Saturday, June 15, 2013

"Dammit! Life's too short!"

The phrase of today's hike with a friend.

 
 
But I think we're doing alright, living it as we are.
 
 
Let me back up a bit, to last weekend. On Friday I visited HR and they made some calls for me, to see if I could get on a flight seeing tour (employee benefits here include free or discounted adventure trips, with tips, if there are spaces unreserved by paying customers). I got placed on a tentative list and spent the day trying not to get too excited about it, in case I got bumped off. I also went down to the river with some friends and got my first fly-fishing lesson. Fun stuff! Now I want to get in to fly-fishing, as well. As if I need another hobby.  My friend caught this pretty grayling:
 
 
In the evening I showed up and called again to see if my spot was still free--I had the one and only employee spot! Jumped on the shuttle to Healy airstrip, put on a pair of glacier boots and waited for manifest and loading. Glacier boots! We flew up to about 12,000 feet (no cabin pressure) from a starting point of somewhere between 1,000 and 2,000. Came back down to 5,700 and landed on Ruth Glacier, about 9 miles from Denali. It was mostly clear and epically beautiful. Not even very cold--I  took my hat and gloves and didn't want them at all. Flew up in a limited edition Beaver:
 

What a beautiful experience! We flew close to some of the steepest, roughest mountains I've ever seen; over bright turquoise glacial lakes; crevasses so deep you'd have a very large, eternal ice casket should you fall in; over the glacial erratics (40 foot boulders on the top of a ridge, leftovers from an ancient ice monster) I hiked to two weeks prior; across the Nenana River, still brown and furious from snowmelt, but dotted with a few tiny, bright red rafts.

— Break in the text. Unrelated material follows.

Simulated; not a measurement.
{"formula": "WS2", "space_group": "P6_3/mmc", "property": "a dopant's or impurity's charge states, levels and formation energy", "of": {"defect": "Ag on W's site"}, "series": ["Guests on W's site in WS2 (P6_3/mmc)", "Ag on W's site in different crystals"], "results": {"r²SCAN+rVV10": {"method": {"name": "r²SCAN+rVV10 supercell at one k-point, searched from several starting structures in PBEsol, corrected for its size, and set against HSE06's band edges, with the energies of the states that are stable or nearly so from a larger supercell of 114 atoms at four k-points", "program": "VASP 6.6.1 for the supercells and the alignment of the band edges, and our DFT code for the host's permittivities, gap in HSE06 and competing phases, with our own scripts for the search, the relaxations and the size correction", "known_error": "As it's run here, against 33 measured levels of 4d and 5d metals on a site (21 in Si or Ge), this method was 0.18 eV off on average, or 14% of the gap (35% at worst), and mostly too high, where guessing mid-gap is 26% off. Any that it didn't find in the gap (5) count as at its edge. That passed our mark. The tests of the method as it's run here weren't blind: the calculation, and our rules for which values count, were refined after results on those cases had been seen, though nothing was fitted to them. Formation energies were checked only for 8 interstitial 3d metals in Si, and were 0.43 eV (16%) from measured ones on average, and mostly too low.", "formation_energies": "They are VASP's, all lowered by 0.02 eV, which is our DFT code's difference from it on single points at a charge of −1, each with its own elements. That is because VASP's PAW files here are lighter."}, "values": {"host_band_gap_in_HSE06_eV": 1.58, "stable_charges": [1, 0, -1, -2], "transition_levels": [{"charges": "+1/0", "above_valence_band_eV": 0.14, "below_conduction_band_eV": 1.44}, {"charges": "0/-1", "above_valence_band_eV": 0.55, "below_conduction_band_eV": 1.03}, {"charges": "-1/-2", "above_valence_band_eV":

Alaska, the Last Frontier!
 
Since I'd missed dinner, I stopped at the Thai/Chinese food truck in "the canyon"  (outside the park where the hotels and tourist shops are) and had a lovely pad thai dish, a good break from dining hall food, and headed back to "Parkside" where I leave.
 
The next day I went on a beautiful 7-8 mile hike with these pretty hiking buddies. (We named ourselves the "Onward Hos," hehe.)
 

We finished off the day with an ice cream stop before heading back for dinner.

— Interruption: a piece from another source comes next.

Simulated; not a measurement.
{"material": "amorphous Si₀.₈Mg₀.₂O₁.₈ on GaN", "family": "amorphous insulators on GaN and silicon carbide", "design": {"channel": "GaN", "host": "Si", "guest": "Mg", "share": 0.2, "nitrogen": 0}, "what": "one cell of amorphous Si₀.₈Mg₀.₂O₁.₈", "formula": "Mg8O72Si32", "method": "Quenched from the melt with the learned potential PET-MAD, which also gave the vibrations, and relaxed with its cell in r²SCAN (our DFT code). The gap with vibrations is from one snapshot, so its difference from the gap at rest is noisy. A gap is at Γ. It passes over one filled level for every 20 anions, and up to as many empty ones that are spread over fewer than ten atoms. The optical permittivity is from r²SCAN in VASP.", "check_against_measurements": {"summary": "Barriers for holes were compared with 18 photoemission values from three groups, mostly of simple oxides on GaN. A change of insulator within one group's values was 0.63 eV off, against 1.03 eV for predicting no change, but among the metal oxides alone it was hardly better than predicting no change. Barriers for electrons failed the same check (1.6 eV off, no better than no change), and oxynitrides, the interface's own dipole and the other properties are unchecked.", "properties": {"barrier for holes": {"bar": "missed, with an error in a change of 0.63 eV, where 0.5 was allowed and predicting no change gives 1.03", "least_change_taken_as_resolved": "0.65 eV"}}, "failed": {"barrier for electrons": "an error in a change of 1.63 eV, against a bar of 0.50 and 1.60 for predicting no change"}}, "known_limit": "Against 12 measured cases on GaN and SiC, ten of this method's conduction edges were within about 0.8 eV, as often high as low. MgO's was about 3 eV too low, and that of an oxide of Al and Ti 1.5 eV too high. So a change in the barrier for electrons between insulators was no better than predicting none.", "caveats": ["By our own rule, a cell is partly crystallised if its cations' strongest Bragg peak is over half a perfect crystal's. Glassy ones have 0.15 to 0.4 of it, and some lie between.", "The hybrid's gaps of these glasses can miss those of real films by about 2 eV either way. Silica's is 9.9 eV against a measured 8.9 (Afanas'ev and Stesmans, 2000), and MgO's barriers on GaN are 2.3 eV for holes and 0.1 for electrons, against a measured 1.2 and 2.8 (Supardan and colleagues, 2019)."], "quench_ps": 13.8, "partly_crystallised": false, "density_g_cm3": 2.093, "optical_permittivity_zz": 2.063, "gap_ev": {"r2scan": 5.092, "hse06": 6.123, "dielectric_dependent_pbe0": 9.221, "dielectric_dependent_pbe0_with_vibrations": 8.743}, "cations": {"Mg": {"anions_around": 4.375, "median_bond_angstrom": 2.009}, "Si": {"anions_around": 4.031, "median_bond_angstrom": 1.627}}, "largest_force_left_ev_angstrom": 0.024, "structure_from_learned_potential": {"lattice_angstrom": [[12.14, 0.0, 0.0], [0.0, 12.14, 0.0], [0.0, 0.0, 12.14]], "sites_fractional": [["O", 0.8828, 0.3228, 0.7756], ["O", 0.4183, 0.8862, 0.9918], ["O", 0.4368, 0.4498, 0.8484], ["Si", 0.8251, 0.9742, 0.3526], ["Si", 0.3697, 0.5451, 0.9196], ["O", 0.9053, 0.4687, 0.9387], ["O", 0.0005, 0.2045, 0.1638], ["Si", 0.393, 0.8056, 0.2824], ["Si", 0.8594, 0.4518, 0.0627], ["O", 0.2285, 0.2563, 0.2953], ["Mg", 0.7296, 0.8387, 0.5426], ["O", 0.3553, 0.9085, 0.2047], ["O", 0.0691, 0.4482, 0.8071], ["Si", 0.5332, 0.1419, 0.4215], ["Si", 0.5107, 0.9837, 0.6052], ["Si", 0.6609, 0.8774, 0.778], ["Si", 0.8397, 0.6992, 0.775], ["O", 0.7044, 0.2261, 0.6866], ["Si", 0.6487, 0.5368, 0.8083], ["O", 0.7272, 0.2228, 0.9025], ["O", 0.2984, 0.2918, 0.7962], ["O", 0.5109, 0.2879, 0.7418], ["Si", 0.0313, 0.6718, 0.634], ["Si", 0.2051, 0.6485, 0.4877], ["O", 0.1262, 0.6045, 0.1891], ["O", 0.8873, 0.103, 0.0488], ["O", 0.4073, 0.6756, 0.9108], ["Mg", 0.8542, 0.786, 0.2099], ["O", 0.5604, 0.8071, 0.8334], ["O", 0.451, 0.2525, 0.9566], ["O", 0.5567, 0.5821, 0.1515], ["O", 0.105, 0.5865, 0.5531], ["O", 0.6703, 0.6907, 0.5311], ["O", 0.4633, 0.7122, 0.5855], ["O", 0.9118, 0.0668, 0.2953], ["Si", 0.3642, 0.2151, 0.0586], ["Si", 0.6235, 0.5143, 0.0545], ["O", 0.5949, 0.5563, 0.9313], ["O", 0.7182, 0.7244, 0.1976], ["O", 0.0891, 0.6227, 0.9499], ["O", 0.5714, 0.758, 0.0434], ["Si", 0.7507, 0.2936, 0.7921], ["O", 0.1466, 0.7101, 0.381], ["O", 0.911, 0.6339, 0.6828], ["O", 0.4096, 0.2816, 0.1738], ["O", 0.5151, 0.7636, 0.2612], ["Si", 0.4875, 0.7791, 0.9432], ["Si", 0.4274, 0.9614, 0.1036], ["O", 0.2385, 0.2361, 0.0449], ["O", 0.3777, 0.8289, 0.4119], ["Si", 0.3902, 0.4749, 0.4659], ["O", 0.9536, 0.4818, 0.1509], ["O", 0.3385, 0.4099, 0.5658], ["O", 0.0084, 0.7784, 0.564], ["O", 0.3887, 0.0848, 0.0776], ["Mg", 0.6187, 0.2572, 0.0197], ["Si", 0.3752, 0.7996, 0.5434], ["O", 0.7683, 0.9788, 0.4699], ["Mg", 0.1594, 0.1919, 0.172], ["O", 0.9483, 0.6921, 0.0879], ["O", 0.5475, 0.9676, 0.1595], ["Si", 0.6391, 0.0533, 0.2052], ["O", 0.2547, 0.7455, 0.5653], ["O", 0.5246, 0.0198, 0.4773], ["O", 0.0, 0.2778, 0.9485], ["O", 0.3978, 0.9128, 0.6116], ["O", 0.1077, 0.664, 0.745], ["O", 0.9194, 0.7452, 0.8738], ["O", 0.8891, 0.8581, 0.3486], ["O", 0.5116, 0.5288, 0.4911], ["Si", 0.9672, 0.3779, 0.8625], ["Si", 0.355, 0.2784, 0.3038], ["Si", 0.992, 0.6033, 0.1857], ["Si", 0.5748, 0.2098, 0.6555], ["O", 0.0772, 0.8387, 0.9965], ["O", 0.6663, 0.1262, 0.097], ["Mg", 0.4397, 0.4508, 0.1615], ["Si", 0.5654, 0.6252, 0.5727], ["O", 0.7039, 0.9702, 0.8563], ["Mg", 0.7469, 0.0725, 0.9627], ["O", 0.8331, 0.3211, 0.0802], ["Si", 0.9304, 0.2331, 0.0533], ["O", 0.094, 0.0284, 0.1404], ["O", 0.3122, 0.706, 0.2408], ["O", 0.3529, 0.5067, 0.042], ["Mg", 0.2722, 0.4134, 0.7045], ["Si", 0.4192, 0.3152, 0.8357], ["O", 0.6884, 0.4104, 0.8052], ["Si", 0.1278, 0.5693, 0.8353], ["O", 0.6154, 0.9094, 0.6504], ["O", 0.7537, 0.5264, 0.0773], ["O", 0.1271, 0.822, 0.207], ["O", 0.5829, 0.5708, 0.698], ["O", 0.5798, 0.394, 0.0808], ["O", 0.7563, 0.6124, 0.824], ["O", 0.2574, 0.5383, 0.8337], ["Si", 0.007, 0.726, 0.9707], ["O", 0.607, 0.1323, 0.3102], ["O", 0.9359, 0.9198, 0.139], ["O", 0.3009, 0.574, 0.4364], ["Si", 0.0676, 0.8972, 0.1163], ["Si", 0.9566, 0.0621, 0.1688], ["Mg", 0.9867, 0.7561, 0.4106], ["O", 0.5166, 0.0913, 0.6817], ["O", 0.5697, 0.225, 0.5216], ["O", 0.4158, 0.1865, 0.3781], ["Si", 0.5955, 0.7141, 0.1675], ["O", 0.7359, 0.9726, 0.2481], ["O", 0.7671, 0.8031, 0.7277], ["O", 0.3977, 0.4051, 0.3437], ["O", 0.9409, 0.6572, 0.2919], ["Si", 0.1817, 0.7079, 0.2501]]}, "structure_after_r2scan": {"lattice_angstrom": [[12.752, -0.201, -0.038], [-0.201, 12.195, -0.092], [-0.038, -0.092, 11.456]], "sites_fractional": [["O", 0.8861, 0.3221, 0.7673], ["O", 0.4338, 0.875, 0.9802], ["O", 0.4176, 0.4463, 0.8347], ["Si", 0.8186, 0.9886, 0.3639], ["Si", 0.3672, 0.5416, 0.9194], ["O", 0.9029, 0.4661, 0.9437], ["O", 0.0058, 0.2069, 0.1755], ["Si", 0.391, 0.8003, 0.281], ["Si", 0.8575, 0.4522, 0.0749], ["O", 0.2293, 0.2489, 0.2953], ["Mg", 0.7245, 0.8425, 0.5225], ["O", 0.3719, 0.9091, 0.2043], ["O", 0.0663, 0.4468, 0.8126], ["Si", 0.5235, 0.1386, 0.4151], ["Si", 0.5152, 0.981, 0.609], ["Si", 0.6681, 0.8709, 0.7704], ["Si", 0.8398, 0.7019, 0.7615], ["O", 0.7073, 0.2255, 0.6757], ["Si", 0.6582, 0.5348, 0.7972], ["O", 0.7329, 0.2316, 0.9003], ["O", 0.3092, 0.273, 0.776], ["O", 0.5226, 0.2923, 0.7407], ["Si", 0.0342, 0.6757, 0.6351], ["Si", 0.2059, 0.6534, 0.4923], ["O", 0.1124, 0.6195, 0.1943], ["O", 0.886, 0.1071, 0.0575], ["O", 0.4156, 0.6662, 0.8992], ["Mg", 0.8431, 0.7888, 0.2234], ["O", 0.5749, 0.7935, 0.8256], ["O", 0.4507, 0.25, 0.9489], ["O", 0.567, 0.5708, 0.1591], ["O", 0.103, 0.5925, 0.5494], ["O", 0.6537, 0.6986, 0.5124], ["O", 0.4628, 0.7094, 0.5993], ["O", 0.915, 0.0701, 0.312], ["Si", 0.3692, 0.1992, 0.0509], ["Si", 0.6282, 0.5019, 0.0569], ["O", 0.6009, 0.5385, 0.9247], ["O", 0.7068, 0.7339, 0.217], ["O", 0.0772, 0.623, 0.9611], ["O", 0.5736, 0.7428, 0.0423], ["Si", 0.7588, 0.2977, 0.7822], ["O", 0.1531, 0.7291, 0.3905], ["O", 0.9124, 0.6379, 0.668], ["O", 0.4051, 0.2745, 0.1694], ["O", 0.5013, 0.7462, 0.2612], ["Si", 0.4976, 0.7672, 0.935], ["Si", 0.4436, 0.9537, 0.0965], ["O", 0.2483, 0.202, 0.0326], ["O", 0.3771, 0.8218, 0.4188], ["Si", 0.3782, 0.4836, 0.461], ["O", 0.9425, 0.4956, 0.1705], ["O", 0.3314, 0.4209, 0.568], ["O", 0.0277, 0.792, 0.5794], ["O", 0.4133, 0.0769, 0.0674], ["Mg", 0.6101, 0.2481, 0.0074], ["Si", 0.3788, 0.7947, 0.558], ["O", 0.7542, 0.0012, 0.4797], ["Mg", 0.1592, 0.1885, 0.1632], ["O", 0.9384, 0.6985, 0.0913], ["O", 0.56, 0.9541, 0.1528], ["Si", 0.641, 0.0506, 0.1982], ["O", 0.2638, 0.7387, 0.5844], ["O", 0.5147, 0.0177, 0.4736], ["O", 0.9963, 0.2806, 0.954], ["O", 0.4074, 0.9093, 0.6282], ["O", 0.1036, 0.6619, 0.7535], ["O", 0.918, 0.7471, 0.8662], ["O", 0.8667, 0.8661, 0.3761], ["O", 0.496, 0.5387, 0.4763], ["Si", 0.9645, 0.3782, 0.8639], ["Si", 0.3499, 0.2736, 0.3031], ["Si", 0.9849, 0.6185, 0.1975], ["Si", 0.5818, 0.2092, 0.654], ["O", 0.0677, 0.8414, 0.9931], ["O", 0.6646, 0.1232, 0.0854], ["Mg", 0.4485, 0.441, 0.166], ["Si", 0.5584, 0.6293, 0.5639], ["O", 0.7109, 0.964, 0.8549], ["Mg", 0.7542, 0.0788, 0.9556], ["O", 0.8417, 0.3217, 0.0994], ["Si", 0.9314, 0.2369, 0.0662], ["O", 0.0856, 0.034, 0.1401], ["O", 0.2993, 0.7161, 0.2285], ["O", 0.3623, 0.5049, 0.0496], ["Mg", 0.2718, 0.4091, 0.7145], ["Si", 0.4205, 0.3099, 0.8229], ["O", 0.7059, 0.4152, 0.7841], ["Si", 0.1243, 0.5674, 0.8453], ["O", 0.6167, 0.9073, 0.6426], ["O", 0.7522, 0.5171, 0.0828], ["O", 0.1242, 0.8364, 0.2132], ["O", 0.5888, 0.5654, 0.686], ["O", 0.5822, 0.3826, 0.0837], ["O", 0.7572, 0.6184, 0.8171], ["O", 0.2475, 0.537, 0.8477], ["Si", 0.9998, 0.7267, 0.9692], ["O", 0.5952, 0.1294, 0.3004], ["O", 0.9358, 0.9212, 0.1513], ["O", 0.2907, 0.5776, 0.4289], ["Si", 0.0596, 0.9026, 0.1183], ["Si", 0.9573, 0.0653, 0.1782], ["Mg", 0.9945, 0.7912, 0.4196], ["O", 0.5301, 0.09, 0.6897], ["O", 0.5666, 0.2247, 0.5151], ["O", 0.4109, 0.1836, 0.3773], ["Si", 0.5931, 0.7056, 0.1755], ["O", 0.7419, 0.9872, 0.2456], ["O", 0.7697, 0.8028, 0.7117], ["O", 0.3883, 0.404, 0.3389], ["O", 0.9415, 0.6807, 0.3077], ["Si", 0.1771, 0.7222, 0.2514]]}, "run_times": ["r²SCAN and HSE06 on the channel's crystal in our DFT code (4 atoms): 11 s on 16 vCPUs (Intel Xeon).", "melt, quench and vibrations of the glass with PET-MAD, 6 runs (112 atoms): 4,597 to 8,632 s each on 4 vCPUs (AMD EPYC).", "r²SCAN relaxation of the glass in our DFT code, 6 runs (112 atoms): 106 to 1,488 s each on 16 vCPUs (AMD EPYC, Intel Xeon).", "levels of the glass in our DFT code, once with HSE06 and twice with dielectric-dependent PBE0, 6 runs (112 atoms): 199 to 477 s each on 16 vCPUs (AMD EPYC, Intel Xeon).", "melt and quench of the insulator on the channel with PET-MAD, 10 runs (303 atoms): 813 to 2,478 s each on 16 vCPUs (AMD EPYC, Intel Xeon).", "r²SCAN relaxation of the stack in our DFT code, 10 runs (393 atoms): 374 to 812 s each on 16 vCPUs (AMD EPYC, Intel Xeon)."]}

Now it's my weekend again--the week went by pretty quickly, though the mosquitos have started to come out at full force. Yesterday I went on another beautiful hike, and today I'm going to see if I can get on a raft ride! I think about my crew fighting fires this summer, and sometimes miss it a little, but I'm pretty happy to be where I'm at! Pretty lucky.

Monday, June 10, 2013

cabin life

Something seems wrong here. No one is yelling at me to move faster, dig harder, spin weather quicker and get back in the line. I go to work, hop on a bus, get off at a cabin, open it up, make a fire in the woodstove, and sit on a wooden barrel waiting for guests to show up. In between tours I read, or write letters, or sing (or even sleep, today!). I *talk* to people as my job. That's it?! Really? I just have to give some history, tell a story or two, joke with people, and answer questions...and I get paid? Nice!



My presentation is only about 10 minutes long, and number of tours/shift can range from 1 or 2 to 8 or 9 (I've heard 11 sometimes, but hopefully that's rare). I can see the potential for the repetition to get old by the end of September, but I will probably change up what I say from time to time, to keep it fresh. And I get to go into the park everyday. I've probably seen 30 moose, 20 caribou, 3 bears, 2 lynx, and assorted birds, hares and small ground squirrels etc. No wolves or foxes yet. I've seen the mountain probably 10 times (unusual). I'm meeting fun people, and constantly learning about the wildlife and tundra/flora around me. I'm going on hikes and running sled dogs and even flying. (More on that later.)

So far, things are swell. I still have a lingering feeling that I'm somehow getting off easy, and this is cheating. Just in case this is true, and someone's looking, I do pushups between tour groups, like a kind of penance or tithe to past jobs.